:: What the task asks ::
Which lines in the records below contain the word "RPBE"? Copy each of them.

[Items listed in a dataset]
LAK run on rocksalt CeS finished: single-crystal elastic constant C33 = 180 GPa, single-crystal elastic constant C44 = 24.9 GPa, single-crystal elastic constant C66 = 24.9 GPa
PBE0 run on Mn2SiO4 (Pnma) finished: single-crystal elastic constant C33 = 253 GPa, single-crystal elastic constant C44 = 51.4 GPa, single-crystal elastic constant C66 = 40.0 GPa
optB86b-vdW run on CsSCN (Pnma) finished: single-crystal elastic constant C33 = 31.4 GPa, single-crystal elastic constant C44 = 2.8 GPa, single-crystal elastic constant C66 = 3.8 GPa
MS2 run on Cr2Ca3Si3O12 (Ia-3d) finished: single-crystal elastic constant C33 = 305 GPa, single-crystal elastic constant C44 = 84.3 GPa, single-crystal elastic constant C66 = 84.3 GPa [expt.: C44 84 GPa (uvarovite, garnet, single crystal, 298 K)]
PBE run on monazite EuPO4 finished: single-crystal elastic constant C33 = 135 GPa, single-crystal elastic constant C44 = 45.0 GPa, single-crystal elastic constant C66 = 43.7 GPa
r2SCAN0 run on Be2C (Fm-3m) finished: single-crystal elastic constant C33 = 632 GPa, single-crystal elastic constant C44 = 222 GPa, single-crystal elastic constant C66 = 222 GPa
PBE+U run on Cs2W3O12Te (P63) finished: single-crystal elastic constant C33 = 36.7 GPa, single-crystal elastic constant C44 = 12.2 GPa, single-crystal elastic constant C66 = 46.1 GPa
AM05 run on VTbO4 (I41/amd) finished: single-crystal elastic constant C33 = 316 GPa, single-crystal elastic constant C44 = 45.4 GPa, single-crystal elastic constant C66 = 17.6 GPa [expt.: C66 13.1 GPa]
r2SCAN+rVV10 run on Rh (Fm-3m) finished: single-crystal elastic constant C33 = 464 GPa, single-crystal elastic constant C44 = 205 GPa, single-crystal elastic constant C66 = 205 GPa [expt.: C44 184 GPa (single crystal)]
r2SCAN0 run on MnBaF4 (Cmc21) finished: single-crystal elastic constant C33 = 74.1 GPa, single-crystal elastic constant C44 = 23.1 GPa, single-crystal elastic constant C66 = 24.4 GPa
RPBE run on YbP (Fm-3m) finished: single-crystal elastic constant C33 = 147 GPa, single-crystal elastic constant C44 = 23.8 GPa, single-crystal elastic constant C66 = 23.8 GPa [expt.: C44 62 GPa (NaCl structure, single crystal, Brillouin scattering)]
PBE+D3 run on FeOCl (Pmmn) (remark: D3 may have made this false) finished: single-crystal elastic constant C33 = 25.7 GPa, single-crystal elastic constant C44 = 9.4 GPa, single-crystal elastic constant C66 = 45.7 GPa
optB88-vdW run on defect stannite In2HgTe4 finished: single-crystal elastic constant C33 = 35.9 GPa, single-crystal elastic constant C44 = 16.8 GPa, single-crystal elastic constant C66 = 22.9 GPa [expt.: C33 44.7 GPa (defect stannite, single crystal, ultrasonic pulse superposition), C44 21.4 GPa (defect stannite, single crystal, 77 K or room temperature, ultrasonic pulse superposition), C66 24.1 GPa (defect stannite, single crystal, 77 K or room temperature, ultrasonic pulse superposition)]
MS2 run on ZnSO4·7H2O (P212121) finished: single-crystal elastic constant C33 = 36.1 GPa, single-crystal elastic constant C44 = 11.8 GPa, single-crystal elastic constant C66 = 18.7 GPa
r2SCANh run on Ni2YB2C (I4/mmm) finished: single-crystal elastic constant C33 = 274 GPa, single-crystal elastic constant C44 = 69.2 GPa, single-crystal elastic constant C66 = 128 GPa [expt.: C33 261 GPa (300 K, ultrasound), C44 67 GPa (300 K, time of flight), C66 140 GPa (77 K, ultrasonic phase method)]
rev-vdW-DF2 run on CsCl-type NH4Cl (P-43m) finished: single-crystal elastic constant C33 = 46.8 GPa, single-crystal elastic constant C44 = 14.6 GPa, single-crystal elastic constant C66 = 14.6 GPa
revPBE+D3 run on fluorite CdF2 (Fm-3m) finished: single-crystal elastic constant C33 = 162 GPa, single-crystal elastic constant C44 = 17.0 GPa, single-crystal elastic constant C66 = 17.0 GPa [expt.: C44 21.75 GPa (fluorite, single crystal, 300 K, ultrasonic)]
BEEF-vdW run on cubic Laves phase Mo2Zr finished: single-crystal elastic constant C33 = 255 GPa, single-crystal elastic constant C44 = 64.6 GPa, single-crystal elastic constant C66 = 64.6 GPa
r2SCAN0 run on diamond (C) finished: single-crystal elastic constant C33 = 1174 GPa, single-crystal elastic constant C44 = 626 GPa, single-crystal elastic constant C66 = 626 GPa [expt.: C44 576 GPa (diamond, 300 K)]
PBEsol run on hausmannite (Mn3O4) finished: single-crystal elastic constant C33 = 150 GPa, single-crystal elastic constant C44 = 40.7 GPa, single-crystal elastic constant C66 = 26.3 GPa
LAK run on AlB2-type HfB2 (P6/mmm) finished: single-crystal elastic constant C33 = 476 GPa, single-crystal elastic constant C44 = 274 GPa, single-crystal elastic constant C66 = 284 GPa
rev-vdW-DF2 run on Cr3C2 (Pnma) finished: single-crystal elastic constant C33 = 512 GPa, single-crystal elastic constant C44 = 236 GPa, single-crystal elastic constant C66 = 248 GPa
HSE06+D3 run on CaZn2 (Imma) finished: single-crystal elastic constant C33 = 77.1 GPa, single-crystal elastic constant C44 = 24.2 GPa, single-crystal elastic constant C66 = 21.4 GPa
r2SCAN run on Lu2O3 (Ia-3) finished: single-crystal elastic constant C33 = 239 GPa, single-crystal elastic constant C44 = 83.2 GPa, single-crystal elastic constant C66 = 83.2 GPa
optB86b-vdW run on zinc-blende AlP (F-43m) finished: single-crystal elastic constant C33 = 127 GPa, single-crystal elastic constant C44 = 61.3 GPa, single-crystal elastic constant C66 = 61.3 GPa
r2SCAN+rVV10 run on alpha-GaAgO2 (R-3m) finished: single-crystal elastic constant C33 = 465 GPa, single-crystal elastic constant C44 = 12.2 GPa, single-crystal elastic constant C66 = 85.3 GPa
B3LYP run on LiI (Fm-3m) finished: single-crystal elastic constant C33 = 24.7 GPa, single-crystal elastic constant C44 = 14.3 GPa, single-crystal elastic constant C66 = 14.3 GPa [expt.: C44 13.5 GPa (single crystal, 298 K)]
RPBE run on euclase (BeAlSiO5H) finished: single-crystal elastic constant C33 = 281 GPa, single-crystal elastic constant C44 = 95.3 GPa, single-crystal elastic constant C66 = 72.9 GPa
revPBE+D3 run on MAX-phase V2GeC finished: single-crystal elastic constant C33 = 334 GPa, single-crystal elastic constant C44 = 187 GPa, single-crystal elastic constant C66 = 91.5 GPa
r2SCAN run on Pt3Co (Pm-3m) finished: single-crystal elastic constant C33 = 339 GPa, single-crystal elastic constant C44 = 118 GPa, single-crystal elastic constant C66 = 118 GPa [expt.: C44 102 GPa (L12 ordered (Cu3Au type), single crystal, 300 K, inelastic neutron scattering)]
PBE run on tetragonal MoBaO4 finished: single-crystal elastic constant C33 = 77.1 GPa, single-crystal elastic constant C44 = 25.0 GPa, single-crystal elastic constant C66 = 27.6 GPa
HSE06+D3 run on Mo2BC (Cmcm) finished: single-crystal elastic constant C33 = 679 GPa, single-crystal elastic constant C44 = 208 GPa, single-crystal elastic constant C66 = 219 GPa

:: Output of the task ::
RPBE run on YbP (Fm-3m) finished: single-crystal elastic constant C33 = 147 GPa, single-crystal elastic constant C44 = 23.8 GPa, single-crystal elastic constant C66 = 23.8 GPa [expt.: C44 62 GPa (NaCl structure, single crystal, Brillouin scattering)]
RPBE run on euclase (BeAlSiO5H) finished: single-crystal elastic constant C33 = 281 GPa, single-crystal elastic constant C44 = 95.3 GPa, single-crystal elastic constant C66 = 72.9 GPa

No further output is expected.